Sulfuryl fluoride was originally touted as an alternative to methyl bromide, an ozone-depleting gas. Methyl bromide was previously the standard fumigant for international shipments.
“It was hailed as a great replacement for methyl bromide because it was quite effective and it wasn’t an ozone depleting gas,” Joe Pignatello, distinguished chief scientist emeritus at CAES, says.
However, scientists have found that sulfuryl fluoride is a greenhouse gas. Sulfuryl fluoride has a global warming potential (GWP) of 4780, compared to carbon dioxide, which has a GWP of one. GWP is a measure of how much infrared thermal radiation a greenhouse gas added to the atmosphere would absorb over a given time frame, in this case 100 years.
When sulfuryl fluoride is used to fumigate imports, it is pumped into a large shipping container. The sulfuryl fluoride remains in the fumigation chamber for hours and then fans blow it out into the atmosphere.
Working on a U.S. Department of Agriculture-funded project, Pignatello developed a technology that can clean sulfuryl fluoride fumes before they are released into the atmosphere.
Rather than immediately releasing the gas into the atmosphere, with Pignatello’s technology, the gas would first pass through a tube into a “spray scrubber.”
The spray scrubber is a tank filled with liquid. The scrubber creates a mist which mixes with the incoming gas stream containing the sulfuryl fluoride. The mist droplets have a special chemical makeup that allows them to react with sulfuryl fluoride which cleanses the gas stream.
“Our method involves a unique combination of reagents that are put into the liquid of the tank and react rapidly with sulfuryl fluoride,” Pignatello says.
Then, once the gas is “cleaned” it can be safely ventilated into the atmosphere.
The wastewater can easily be treated to make it safe to dispose.
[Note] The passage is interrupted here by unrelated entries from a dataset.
They can include metastable forms and reference structures, such as a clean host or a free molecule. Learned potentials proposed many of the starting structures, and made any amorphous part.

A periodic cell (Al48ClNi47Ta36), relaxed in r2SCAN with the first 21 atoms held:
132
Lattice="8.5906 0 0 2.8635 8.0993 0 1.9081 0.719 25.8135" pbc="T T T"
Ta 4.364 1.773 21.035
Ta 7.228 1.773 21.035
Ta 10.091 1.773 21.035
Ta 4.667 7.039 21.037
Ta 7.531 7.039 21.037
Ta 10.395 7.039 21.037
Ta 3.089 4.404 21.104
Ta 5.953 4.404 21.104
Ta 8.816 4.404 21.104
Ni 4.522 8.462 23.332
Ni 7.386 8.462 23.332
Ni 10.249 8.462 23.332
Al 3.049 2.422 23.39
Al 5.913 2.422 23.39
Al 8.776 2.422 23.39
Ni 4.52 4.415 23.36
Ni 7.384 4.415 23.36
Ni 10.247 4.415 23.36
Al 5.99 6.406 23.39
Al 8.854 6.406 23.39
Al 11.718 6.406 23.39
Al 1.178 1.679 1.604
Al 4.038 1.677 1.604
Al 6.904 1.678 1.604
Ni 2.612 3.704 1.609
Ni 5.474 3.7 1.606
Ni 8.338 3.704 1.605
Al 4.046 5.727 1.603
Al 6.909 5.727 1.604
Al 9.773 5.728 1.604
Ni 5.474 7.751 1.599
Ni 8.339 7.751 1.597
Ni 11.203 7.755 1.597
Ni 2.61 1.678 3.632
Ni 5.473 1.674 3.623
Ni 8.339 1.682 3.623
Al 4.043 3.706 3.627
Al 6.904 3.706 3.625
Al 9.771 3.708 3.624
Ni 2.613 5.738 3.621
Ni 5.472 5.731 3.622
Ni 8.338 5.735 3.627
Al 4.042 7.756 3.622
Al 6.905 7.755 3.619
Al 9.772 7.756 3.62
Al 6.905 1.686 5.641
Ni 2.607 3.706 5.643
Ni 8.339 3.707 5.638
Al 4.042 5.735 5.647
Al 6.906 5.735 5.647
Al 9.768 5.736 5.647
Ni 5.476 7.765 5.635
Ni 8.335 7.765 5.632
Ni 11.201 7.754 5.646
Al 1.181 1.684 5.651
Al 4.038 1.689 5.651
Ni 5.473 3.717 5.653
Ni 2.609 1.691 7.71
Ni 5.473 1.687 7.656
Ni 8.337 1.694 7.657
Al 4.042 3.716 7.659
Al 6.903 3.715 7.667
Al 9.759 3.717 7.658
Ni 2.606 5.733 7.68
Ni 5.477 5.748 7.682
Ni 8.336 5.74 7.673
Al 4.04 7.764 7.657
Al 6.914 7.763 7.656
Al 9.77 7.765 7.665
Al 4.048 1.697 9.698
Al 6.904 1.693 9.667
Al 9.76 1.691 9.698
Ni 5.451 3.682 9.691
Ni 8.335 3.68 9.692
Ni 2.598 3.754 9.65
Al 4.041 5.744 9.697
Al 6.913 5.732 9.69
Al 9.759 5.756 9.689
Ni 5.484 7.733 9.65
Ni 8.335 7.808 9.692
Ni 11.222 7.804 9.692
Al 9.619 3.747 11.727
Al 4.093 3.818 11.707
Al 6.84 3.806 11.72
Ni 11.145 5.605 11.744
Ni 8.338 5.745 11.738
Ni 5.525 5.888 11.748
Al 3.985 7.677 11.709
Al 7.059 7.745 11.733
Al 9.833 7.691 11.722
Ni 5.595 1.72 11.751
Ni 8.209 1.681 11.755
Cl 2.608 1.69 12.26
Ta 6.916 5.736 14.018
Ta 4.04 5.763 14.012
Ta 9.757 5.787 14.018
Ta 5.282 3.111 14.101
Ta 8.101 3.104 14.082
Ta 2.34 3.208 14.132
Ta 5.756 8.308 14.147
Ta 8.584 8.422 14.085
Ta 11.4 8.415 14.106
Ta 4.072 1.693 16.394
Ta 6.926 1.706 16.412
Ta 9.779 1.716 16.392
Ta 3.116 4.441 16.434
Ta 5.988 4.407 16.426
Ta 8.845 4.428 16.416
Ta 4.958 7.077 16.446
Ta 7.82 7.093 16.427
Ta 10.679 7.112 16.434
Ta 5.047 3.068 18.698
Ta 7.91 3.077 18.705
Ta 10.771 3.072 18.699
Ta 4.011 5.738 18.714
Ta 6.877 5.739 18.708
Ta 9.736 5.74 18.706
Ta 5.94 8.46 18.748
Ta 11.666 8.465 18.748
Ta 8.801 8.456 18.752
Ni 4.51 2.37 25.397
Ni 7.373 2.372 25.398
Ni 10.237 2.369 25.398
Al 5.951 4.418 25.399
Al 8.815 4.418 25.399
Al 11.679 4.417 25.399
Ni 4.53 6.466 25.397
Ni 7.394 6.466 25.397
Ni 10.257 6.465 25.398
Al 5.953 8.468 25.378
Al 8.816 8.468 25.379
Al 11.679 8.468 25.378

A periodic cell (Al48ClNi47Ta36), relaxed in r2SCAN with the first 21 atoms held:
132
Lattice="8.5906 0 0 2.8635 8.0993 0 1.9081 0.719 25.8135" pbc="T T T"
Ta 4.364 1.773 21.035
Ta 7.228 1.773 21.035
Ta 10.091 1.773 21.035
Ta 4.667 7.039 21.037
Ta 7.531 7.039 21.037
Ta 10.395 7.039 21.037
Ta 3.089 4.404 21.104
Ta 5.953 4.404 21.104
Ta 8.816 4.404 21.104
Ni 4.522 8.462 23.332
Ni 7.386 8.462 23.332
Ni 10.249 8.462 23.332
Al 3.049 2.422 23.39
Al 5.913 2.422 23.39
Al 8.776 2.422 23.39
Ni 4.52 4.415 23.36
Ni 7.384 4.415 23.36
Ni 10.247 4.415 23.36
Al 5.99 6.406 23.39
Al 8.854 6.406 23.39
Al 11.718 6.406 23.39
Al 1.18 1.674 1.6
Al 4.043 1.671 1.599
Al 6.908 1.672 1.597
Ni 2.616 3.698 1.606
Ni 5.475 3.693 1.598
Ni 8.343 3.703 1.596
Al 4.049 5.723 1.605
Al 6.91 5.723 1.601
Al 9.779 5.724 1.601
Ni 5.477 7.745 1.594
Ni 8.342 7.744 1.597
Ni 11.207 7.751 1.591
Ni 2.616 1.672 3.617
Ni 5.482 1.672 3.612
Ni 8.339 1.669 3.618
Al 4.045 3.701 3.625
Al 6.909 3.702 3.607
Al 9.779 3.697 3.622
Ni 2.614 5.724 3.621
Ni 5.481 5.74 3.632
Ni 8.344 5.727 3.617
Al 4.043 7.749 3.618
Al 6.914 7.749 3.617
Al 9.777 7.748 3.619
Al 1.172 1.666 5.627
Al 4.06 1.67 5.625
Al 6.914 1.673 5.643
Ni 5.493 3.701 5.622
Ni 8.332 3.703 5.611
Al 4.051 5.72 5.638
Al 9.77 5.723 5.637
Ni 5.484 7.747 5.636
Ni 8.347 7.75 5.639
Ni 2.616 3.685 5.674
Al 6.916 5.726 5.653
Ni 11.203 7.73 5.656
Ni 2.622 1.611 7.593
Al 4.061 3.708 7.638
Al 9.758 3.7 7.63
Ni 5.468 1.708 7.672
Ni 8.356 1.709 7.677
Al 6.913 3.708 7.651
Ni 2.612 5.743 7.654
Ni 5.464 5.703 7.687
Ni 8.37 5.703 7.689
Al 4.049 7.744 7.658
Al 6.926 7.727 7.657
Al 9.773 7.775 7.662
Al 4.159 1.601 9.675
Al 9.661 1.569 9.673
Al 6.913 1.685 9.729
Ni 5.554 3.717 9.694
Ni 8.248 3.707 9.702
Al 4.085 5.798 9.699
Al 6.911 5.77 9.694
Al 9.755 5.753 9.701
Ni 11.172 7.701 9.713
Ni 5.506 7.843 9.684
Ni 8.385 7.762 9.697
Cl 2.587 3.362 10.121
Al 6.871 3.783 11.748
Ni 5.485 5.808 11.717
Ni 8.352 5.801 11.714
Al 4.098 7.786 11.726
Al 6.962 7.769 11.727
Al 9.794 7.804 11.737
Ni 8.364 1.737 11.777
Ni 5.446 1.753 11.787
Ni 11.209 5.871 11.846
Ni 2.638 1.7 11.883
Al 9.601 3.843 11.897
Al 4.127 3.868 11.871
Ta 4.06 5.783 14.042
Ta 6.916 5.758 14.014
Ta 9.77 5.79 14.037
Ta 5.348 3.096 14.134
Ta 8.172 3.092 14.134
Ta 2.475 3.153 14.12
Ta 5.636 8.409 14.093
Ta 8.493 8.39 14.106
Ta 11.36 8.377 14.085
Ta 4.06 1.704 16.398
Ta 6.92 1.7 16.401
Ta 9.785 1.702 16.39
Ta 3.122 4.435 16.437
Ta 5.989 4.432 16.43
Ta 8.849 4.43 16.433
Ta 4.95 7.099 16.441
Ta 7.811 7.092 16.439
Ta 10.677 7.1 16.439
Ta 5.042 3.075 18.708
Ta 7.907 3.074 18.706
Ta 10.769 3.072 18.705
Ta 4.01 5.742 18.714
Ta 6.872 5.742 18.712
Ta 9.736 5.74 18.714
Ta 5.931 8.462 18.749
Ta 11.659 8.462 18.75
Ta 8.796 8.461 18.753
Ni 4.511 2.366 25.396
Ni 7.374 2.365 25.393
Ni 10.239 2.369 25.394
Al 5.952 4.414 25.396
Al 8.816 4.415 25.396
Al 11.682 4.415 25.396
Ni 4.533 6.463 25.398
Ni 7.394 6.46 25.397
Ni 10.258 6.462 25.398
Al 5.954 8.464 25.376
Al 8.817 8.463 25.377
Al 11.681 8.465 25.376

A periodic cell (Al48ClNi47Ta36), relaxed in r2SCAN with the first 21 atoms held:
132
Lattice="8.5906 0 0 2.8635 8.0993 0 1.9081 0.719 25.8135" pbc="T T T"
Ta 4.364 1.773 21.035
Ta 7.228 1.773 21.035
Ta 10.091 1.773 21.035
Ta 4.667 7.039 21.037
Ta 7.531 7.039 21.037
Ta 10.395 7.039 21.037
Ta 3.089 4.404 21.104
Ta 5.953 4.404 21.104
Ta 8.816 4.404 21.104
Ni 4.522 8.462 23.332
Ni 7.386 8.462 23.332
Ni 10.249 8.462 23.332
Al 3.049 2.422 23.39
Al 5.913 2.422 23.39
Al 8.776 2.422 23.39
Ni 4.52 4.415 23.36
Ni 7.384 4.415 23.36
Ni 10.247 4.415 23.36
Al 5.99 6.406 23.39
Al 8.854 6.406 23.39
Al 11.718 6.406 23.39
Al 1.141 1.598 1.601
Al 4.003 1.597 1.601
Al 6.868 1.597 1.602
Ni 2.575 3.62 1.603
Ni 5.439 3.617 1.602
Ni 8.301 3.621 1.601
Al 4.011 5.647 1.6
Al 6.872 5.647 1.601
Al 9.736 5.648 1.601
Ni 5.437 7.673 1.594
Ni 8.302 7.673 1.593
Ni 11.167 7.674 1.597
Ni 2.555 1.557 3.626
Ni 5.418 1.552 3.621
Ni 8.284 1.557 3.624
Al 3.989 3.585 3.619
Al 6.851 3.584 3.621
Al 9.715 3.587 3.618
Ni 2.559 5.614 3.615
Ni 5.42 5.608 3.618
Ni 8.282 5.612 3.619
Al 3.99 7.635 3.618
Al 6.849 7.634 3.614
Al 9.715 7.634 3.615
Al 1.112 1.528 5.648
Al 3.964 1.533 5.646
Al 6.83 1.529 5.642
Ni 8.268 3.548 5.635
Ni 2.537 3.56 5.63
Ni 5.397 3.558 5.642
Al 3.973 5.581 5.64
Al 6.834 5.578 5.638
Al 9.695 5.581 5.636
Ni 5.406 7.611 5.633
Ni 8.259 7.612 5.625
Ni 11.13 7.604 5.633
Al 9.675 3.517 7.648
Al 9.673 7.57 7.647
Ni 2.521 1.495 7.703
Ni 5.366 1.497 7.664
Ni 8.251 1.496 7.66
Al 3.947 3.517 7.651
Al 6.817 3.514 7.651
Ni 2.516 5.538 7.661
Ni 5.396 5.544 7.674
Ni 8.247 5.54 7.655
Al 3.961 7.564 7.652
Al 6.818 7.567 7.659
Ni 11.104 7.564 9.643
Al 3.913 1.447 9.729
Al 9.658 1.439 9.701
Al 6.772 1.453 9.66
Ni 8.229 3.432 9.676
Ni 2.486 3.473 9.66
Ni 5.362 3.456 9.663
Al 3.933 5.479 9.666
Al 6.827 5.494 9.681
Al 9.665 5.511 9.665
Ni 5.38 7.48 9.689
Ni 8.228 7.551 9.685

The scrubbing process creates fluoride, which can be transformed into an insoluble, harmless compound – calcium fluoride – and sulfate, which naturally occurs in fresh and sea water.
“I think the future looks pretty good for this technology,” Pignatello. “Because fumigators are going to have to find a way to prevent spent fumes from going into the atmosphere.”
UConn TCS has assisted CAES in establishing an exclusive option agreement with a private company to commercialize this patent-pending technology.
This partnership, facilitated by TCS, serves as the first of hopefully more such commercialization engagements the UConn office will facilitate for its external research partners.
“This is just one of many ways that UConn is growing the innovation ecosystem in Connecticut and beyond,” Christopher Conners, TCS licensing director for life sciences, says.